Outside Connie Leftwich's east side Detroit home a dull streetlight casts a dimmed glow on one corner while the rest of the block sits in darkness.
It's been that way for so long that she can't remember the last time her street was completely illuminated.
"Two years, at least," said the 64-year-old Leftwich, who hopes the city might finally take action to address the persistent lighting problems on her block and across Detroit.
Three measures that the Michigan Senate might consider Wednesday could put a fix on a fast track, and Detroit Mayor Dave Bing is backing the bills while offering his own prescription — which in some respects is at odds with the legislation — for how such a large infrastructure upgrade could be accomplished.
Bing's push on the lighting issue comes as the first-term mayor faces a chorus of critics as he tries to deal with a budget deficit topping $200 million while gearing up for a possible run for re-election next year. Last month, he used new powers to slash wages and reduce benefits for city workers without going through collective bargaining, angering unions.
Bing has said a vote Wednesday in Lansing on the legislation is crucial if the financially troubled city is to modernize a system where only 35,000 of more than 88,000 streetlights actually work.
But approval of the two House measures and one Senate bill might be delayed until next month when senators return from summer recess.
Senate Majority Leader Randy Richardville told The Associated Press last week that the legislation could be taken up Wednesday, but "more likely" in September.

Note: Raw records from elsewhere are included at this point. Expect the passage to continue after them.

Compound  Space group  Case  Method  Remark  Result  lab value
SnMg$_2$GeO$_6$  R3  keeping the Mg$_2$TiGeO$_6$ lattice  PBE  -  avg. NN distance r$_{NN}$ 1.948 Å; average nearest-neighbor distance at the 6-coordinate Sn site 2.072 Å  -
In2GaP3  P3m1  on the lattice of In2GaAs3  PBEsol  -  modulus of rigidity (Hill average) 33.26 GPa; E$_{Hill}$ 78.39 GPa; second-order elastic constant C$_{11}$ 87.85 GPa; second-order elastic constant C$_{12}$ 18.96 GPa; second-order elastic constant C$_{13}$ 13.35 GPa; second-order elastic constant C$_{33}$ 98.92 GPa  -
Bi$_4$SnTe$_7$  P$\bar{3}$m1  +1.5% biaxial strain parallel to (0001)  HSE06@PBE  doubtful: the step to a band edge, which was taken from another method's bands, may not hold here  calculated min. direct gap 0.457 eV  -
ordered Ge$_{0.5}$Si$_{0.5}$O$_2$  P6$_3$  -  PBE  -  lattice constant a 5.131 Å; lattice parameter c 8.950 Å; mass density 2.681 g/cm³; avg. NN distance r$_{NN}$ 1.646 Å; minimum first-shell distance around O 1.615 Å; distance from oxygen to the furthest atom in its first coordination sphere 1.752 Å  -
Al2SeS  P-6m2  +2.4% biaxial strain in the (0001) plane, other dimensions held  GW (G₀W₀@PBE)  -  calculated min. direct gap 3.096 eV  -
galena (PbS)  Fm-3m  -  r2SCAN  -  modulus of rigidity (Hill average) 33.53 GPa; E$_{Hill}$ 84.93 GPa; second-order elastic constant C$_{11}$ 146.3 GPa; second-order elastic constant C$_{12}$ 17.73 GPa; second-order elastic constant C$_{44}$ 21.01 GPa  shear modulus = 27.9 GPa (isotropic average of measured elastic constants), Young's modulus = 84 GPa (cubic, polycrystal, 293 K, isotropic average from single-crystal data), C11 = 127 GPa (galena, single crystal, 298 K), C12 = 29.8 GPa (galena, single crystal, 298 K), C44 = 24.8 GPa (galena, single crystal, 298 K)
zinc-blende CdTe  F-43m  at 2 GPa  GLLB-SC  -  hole conductivity effective mass (directional harmonic mean) 0.205 m0  CdTe (zincblende, F-43m) at ambient pressure: hole mass = 0.66 m_e (77 K)
SnGeSiN$_4$  Pm  +1.5% biaxial strain parallel to (100)  PBE  doubtful  hole conductivity effective mass (directional harmonic mean) 1.522 m0  -
TaNi  P4/nmm  at 7.5 GPa  PBEsol  -  average volume per atom 13.6 Å3/atom  -
AlBiO$_3$  I4/mcm  pressure: 16 GPa  HSE06@PBE  -  calculated E$_{gap}$ 2.70 eV  -
Ta4Co6RhCu  Cm, #8  -2.4% biaxial strain in the (100) plane  PBEsol  -  net magnetization 0.18 μB per atom  -
Al$_4$Cu$_3$Ni  P4/mmm  -1.5% biaxial strain parallel to (110)  PBEsol  -  mean density of states in a window of roughly ±0.2 eV centred on E$_F$ 0.215 states/eV per atom; strain energy 5.128 meV/atom; average in-plane normal stress (+ tensile, − compressive) -3.968 GPa  -
GaIn$_2$V  P4$_2$/mnm  -  PBE  -  formation energy per atom 0.03 eV per atom  -
V$_2$NbSi$_6$  C222  -  revTPSS  -  mean density of states in a window of roughly ±0.2 eV centred on E$_F$ 0.505 states/eV per atom  -
HfAl$_2$CaO$_6$  Imm2  +2.4% axial strain along [100] at fixed cross-section  HSE06@PBE  -  calculated min. direct gap 6.012 eV  -
Co$_3$Dy$_4$Ge$_{12}$  Pmm2  -  PBE  -  formation energy per atom -0.50 eV per atom  -
1T-tantalum ditelluride  P$\bar{3}$m1  -  r2SCAN+rVV10  doubtful: it includes the strain energy of another functional's geometry  energy per atom referenced to the C2/m structure 42.49 meV/atom  -
NbBiPb$_2$O$_6$  P4/mmm  -  WC  -  mean density of states in a window of roughly ±0.2 eV centred on E$_F$ 0.190 states/eV per atom  -
CrMoCN  P3m1  +2% biaxial strain in the (0001) plane  PBEsol  -  net magnetization 0.18 μB per atom  -
NbSn$_2$InO$_6$  P4/mmm  keeping the InPb$_2$NbO$_6$ lattice  PBE  -  calculated min. direct gap 1.399 eV  -
ZrHfCo$_4$Si$_4$  Cmmm  under uniaxial strain of +3% in the [010] direction  MACE-MPA-0 (machine-learned potential)  -  strain energy 6.521 meV/atom; uniaxial stress (tension positive) 5.174 GPa  -
Zr2N2O  C2/m  -  SevenNet-l3i5 (machine-learned potential)  -  formation energy per atom -2.02 eV per atom  -
ordered AlP$_{0.75}$As$_{0.25}$  Amm2  -  LDA  -  bulk elastic modulus 86 GPa  -
TaLi$_7$O$_6$  R3  under uniaxial strain of +3% in the [0001] direction  LDA  -  average strain perpendicular to the loading direction -0.826 %  -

Detroit Democratic state Rep. Maureen Stapleton — sponsor of one of the House bills — said "there still are some pieces people are trying to work out."
"I don't think it helped with the mayor running out with a plan," she said, adding that the legislation calls for a lighting authority to develop a plan for Detroit.
About 40 Michigan cities that own their own poles and lights would qualify for lighting authorities under the legislation she sponsored.
Another measure would allow part of a utility users tax to fund public lighting. The third measure would eliminate the rollback of Detroit income taxes.
Bing announced his plan for street lighting last week and said passage of the bills will allow the city to invest up to $160 million to modernize the system.
Residents and business owners have complained for years about streetlights that don't work. Entire blocks in some neighborhoods are left in the dark at night because overhead lights are blown or busted, or because the wiring has been ripped out of ground-level transformer boxes by thieves looking to make a buck.
There also is a backlog of calls to repair or replace 3,300 burned-out bulbs.
Leftwich keeps her front porch light and a light on the side of her home on. She refuses to venture down her street at night.
"I don't do that. Not on my block," she said. "If you have streetlights, the criminals shoot them out. They stand on the corner and sell drugs."
Improving public safety is part of the urgency for Bing.
Lights currently working in neighborhoods will remain on while the backlog of reported outages would be fixed within six months of the lighting authority's creation as part of his strategy's initial phase. Subsequent phases would see 20,000 unused fixtures in alleys across the city removed, new bulbs and system conversions along streets and neighborhoods, and removal of up to 70 percent of lighting fixtures in some of Detroit's most distressed neighborhoods.
The City Council has to sign off on the plan, which would have a total cost of about $144.5 million. Another $15.5 million would pay for cost overruns or future projects. The entire project is expected to be completed in April 2016.
Detroit would retain ownership.
Stapleton said Bing's plan is premature. She especially is concerned about how members of the city's lighting authority would be selected. Bing would not answer questions last week on the authority's makeup.
Under the lighting authority legislation, the board would be made up of five people appointed by Bing and the Detroit City Council, and that board would create a lighting plan for the city, Stapleton said.
Bing's plan "usurps what we actually put in the bill," she added.
Stapleton also is concerned about how neighborhoods would be serviced.